To keep me motivated I have printed off two photos and put a copy of each in my purse and on my kitchen wall. There is one of me at a party a couple of weeks ago where I look twice the size of everyone else. The other is me on a night out where (although I didn't think so at the time) I look pretty good.
When I look at them now it reminds me of why I'm doing this and the choice I make constantly to stay on track and move towards long legs ant strapless tops or fall off stay miserable.
 
Thank you for posting as i'm glad i'm not the only one who struggles!! I'm on day 5 and struggled this weekend as been on a family holiday where normally the word 'holiday' means i will eat whatever i want and put on weight and make myself more depressed when i get home. I made the conscious decision to start this before i went as i wanted to start as i mean to go on. A few (thousands probably!!) times I nearly fell off the wagon with food all around me but now i am home i feel proud of myself that i didnt give in!! A couple of things though.....Am i likely to be in ketosis now?? yesterday i had a metallic aste in my mouth and didnt feel as hungry but today i didnt and felt hungry all day with headaches and lethargic and nauseous?? I hope i feel better soon as today was the worst for me but reading this thread has motivated and reminded me of the reasons why i am doing this....THANKYOU!xx
 
Great idea! I might do the same for myself in my diary!

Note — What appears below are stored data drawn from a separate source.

Surrogate-model predictions

lanthanum zirconate (110) covered by strontium titanate (110) / surrogate r2SCAN+rVV10 / work of separation 1.1 J/m²
rhombohedral gallium oxide (10-11) covered by tungsten diphosphide (021) / surrogate r2SCAN+rVV10 (remark: this method failed a lab check: work of separation) / work of separation 1.48 J/m²
ruthenium diphosphide (010) covered by PaIr3(111) / surrogate r2SCAN+rVV10 (remark: this method failed a lab check: work of separation) / work of separation 4.05 J/m²
magnesium aluminate (100) covered by tungsten mononitride (10-10) / surrogate r2SCAN+rVV10 (remark: this method failed a lab check: work of separation) / work of separation 1.17 J/m²
thorium mononitride (100) covered by TmAu(111) / surrogate r2SCAN+rVV10 / work of separation 1.99 J/m²
Ir(111) on MoO2(010) (tugarinovite structure) / surrogate r2SCAN+rVV10 (remark: this method has passed no lab check, and failed one on pairs that react) / work of separation 1.83 J/m²
Fd-3m HfMo2(100) on I4/mmm ZrAl3(001) / surrogate r2SCAN+rVV10 / work of separation 3.88 J/m²
calcium zirconate (100) covered by antimony trisulfide (100) / surrogate r2SCAN+rVV10 / work of separation 0.74 J/m²
cubic carbon(111) covered by manganese(II) oxide (100) / surrogate r2SCAN+rVV10 / work of separation 1.53 J/m²
silver aluminum selenide (101) covered by Sm2O2Te(103) / surrogate r2SCAN+rVV10 / work of separation 0.81 J/m²
Nb3S4(10-10) covered by YbPd(110) / surrogate r2SCAN+rVV10 / work of separation 2.02 J/m²
trigonal lanthanum oxide (0001) covered by platinum(100) / surrogate r2SCAN+rVV10 (remark: this method failed a lab check: work of separation) / work of separation 1.55 J/m²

Estimates for ideal, clean interfaces

estimated r²SCAN+rVV10 gives hexagonal Hf(0001) on a cubic Ge(111) substrate (remark: this method failed a lab check: work of separation) an ideal work of separation of 3.07 J/m2. estimated r²SCAN+rVV10 gives orthorhombic V2B3(010) on a cubic ScNiSb(110) substrate (remark: this method failed a lab check: work of separation) an ideal work of separation of 3.07 J/m2. estimated r²SCAN+rVV10 predicts that trigonal ZrTe2(0001) on a fcc Pd(111) substrate has an ideal work of separation of 1.51 J/m2. estimated r²SCAN+rVV10 predicts that cubic Mo3Ge(111) on a fcc Rh(111) substrate has an ideal work of separation of 5.02 J/m2. estimated r²SCAN+rVV10 gives bcc K(110) on a triclinic Te3SeO8(001) substrate (remark: this method failed a lab check: work of separation) an ideal work of separation of 0.92 J/m2. estimated r²SCAN+rVV10 predicts that C15 NdPt2(110) on a cubic TiRu(110) substrate has an ideal work of separation of 3.77 J/m2. estimated r²SCAN+rVV10 predicts that cubic VH2(111) on a bcc Mo(111) substrate has an ideal work of separation of 3.37 J/m2. estimated r²SCAN+rVV10 predicts that Zr(0001) on a ζ-Fe2N-type V2C(110) substrate (remark: this method has passed no lab check, and failed one on pairs that react) has an ideal work of separation of 4.31 J/m2.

Surrogate-model predictions

HfZrO4 (Pc), nearest-neighbor pair of substitutional tungsten on the zirconium sublattice and iodine substituting for oxygen, an ordered alloy by estimated HSE06 → equilibrium binding energy at the host's own trapped hole's level -0.82 eV
polar orthorhombic HfO2, single F interstitial immediately neighbouring one C atom in an interstitial position by surrogate HSE06 → complex binding energy with E_F at the conduction band's bottom 0.18 eV
θ-Al2O3, single S atom replacing O immediately neighbouring O occupying one Al site by ML-predicted HSE06 → reaction energy gain for O_Al(-2) + S_O(0) → O_Al–S_O(-2) 2.27 eV
diamond cubic Si (Fd-3m), complex of substitutional Ni on the Si site and one B atom in place of a host Si atom at nearest-neighbour separation by estimated HSE06 → energy released by the reaction B_Si(-1) + Ni_Si(+1) → B_Si–Ni_Si(0) 0.45 eV
rhombohedral LaAlO3 (R-3c), substitutional Mg on the Al sublattice paired with Zn on the La site by ML-HSE06 → binding energy (positive if they attract) (Mg_Al(-1) + Zn_La(-3) → Mg_Al–Zn_La(-4)) -0.23 eV
wurtzite GaN (P63mc), Mn on Ga's site next to Y on Ga's site by ML-predicted HSE06 → energy released by the reaction Mn_Ga(-1) + Y_Ga(0) → Mn_Ga–Y_Ga(-1) 0.08 eV
orthorhombic Si2N2O, nearest-neighbour configuration of an empty N lattice site and W occupying one Si site by surrogate HSE06 → fixed-charge binding energy (q = -1) 2.37 eV
tungstenite (WS2) (P63/mmc), complex of nickel in place of one tungsten atom and a H_i interstitial by estimated HSE06 → binding energy in the neutral charge state 1.58 eV
4H-SiC, Te on C's site next to interstitial Mn by estimated HSE06 → binding energy of the complex formed via Te_C(0) + Mn_i(-1) → Te_C–Mn_i(-1) 0.6 eV
baddeleyite (ZrO2), calcium on the zirconium site beside a Ba_Zr substitution by ML-HSE06 → binding energy with the Fermi level at the conduction band's bottom -0.45 eV
rutile TiO2 (P42/mnm), B on the Ti sublattice adjacent to a single Re atom replacing Ti by estimated HSE06 → binding energy for all-neutral constituents 2.71 eV
wurtzite AlN, complex of an As atom occupying an Al site and a Hf_Al substitution by ML-estimated HSE06 → binding energy (positive if they attract) (As_Al(0) + Hf_Al(+1) → As_Al–Hf_Al(+1)) 0.52 eV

Machine-learning estimates, not calculations

Calculations on tetragonal CuInS2(103) covered by cubic Pt(111) with ML-predicted r2SCAN+rVV10 (remark: this method failed a lab check: work of separation) yield a separation work of 2.35 J/m2.

With ML-predicted r2SCAN+rVV10, we obtain for tetragonal NbIr(100) covered by tetragonal Co2B(211) a separation work of 4.55 J/m2.

Calculations on tetragonal PbTiO3(100) covered by hexagonal MnSb(10-10) with ML-predicted r2SCAN+rVV10 (remark: this method failed a lab check: work of separation) yield a separation work of 0.54 J/m2.

With ML-predicted r2SCAN+rVV10, we obtain for orthorhombic BiInO3(010) covered by tetragonal AgLaOS(001) a separation work of 1 J/m2.

Calculations on orthorhombic NiB(010) covered by cubic Y2C3(100) with ML-predicted r2SCAN+rVV10 yield a separation work of 1.98 J/m2.

With ML-predicted r2SCAN+rVV10, we obtain for Fm-3m ScSb(100) on P-4m2 AlInAs2(001) [zincblende (100)] (remark: this method failed a lab check: work of separation) a separation work of 1.19 J/m2.

With ML-predicted r2SCAN+rVV10, we obtain for hexagonal MgB2(10-10) covered by cubic Ir(110) a separation work of 5.76 J/m2.

With ML-predicted r2SCAN+rVV10, we obtain for monoclinic V2O5(001) covered by trigonal HfS2(0001) a separation work of 0.23 J/m2.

Estimated by a model fitted to DFT

Compound & Functional & Remark & W$_{sep}$ [J m⁻²] \\
\hline
CaTi$_{2}$O$_{4}$(010) [Cmcm]/TiN(100) [Fm$\bar{3}$m] & ML-estimated r²SCAN+rVV10 & - & 2.28 \\
Co(0001) on SiO2(110) (rutile structure) & ML-estimated r²SCAN+rVV10 & this method failed a lab check: a work of adhesion's change between two substrates & 1.16 \\
I4/mmm In(110) on R-3c GaF3(10-14) & ML-estimated r²SCAN+rVV10 & this method failed a lab check: work of separation & 0.52 \\
CuAu(110) [P4/mmm]/Mo(110) [Im$\bar{3}$m] & ML-estimated r²SCAN+rVV10 & - & 4.06 \\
Estimated by a model fitted to DFT

Calculations on Pb(001) bonded to Ta-terminated TaN(10−12) (tungsten carbide type) with surrogate r2SCAN+rVV10 (remark: this method has passed no lab check, and failed one on pairs that react) yield a work of separation of 2.32 J/m².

I think the 'my choice' thing is most important. Helps get rid of the feelings of deprivation.
 
Another thing I've done is organised my wardrobe into size order (not what the label says!) Going from fits me now to OMG I used to be able to wear that!
It's so visual that every morning I'm reminded why I should stay 100%
 
Wow guys I am so totally inspired by this thread. So much of this is true for me too, I guess we all have a little bit but it's definitely something I'm holding on to. It's my choice, it's my life and I always try to remember that food will still be there when I'm done. And after this VCLD I know I'll appreciate it more, I won't stuff or comfort eat, I'll think about what I put in my mouth just like I am while I'm on Exante.

This is where I take control and change my life. That's my biggest motivation.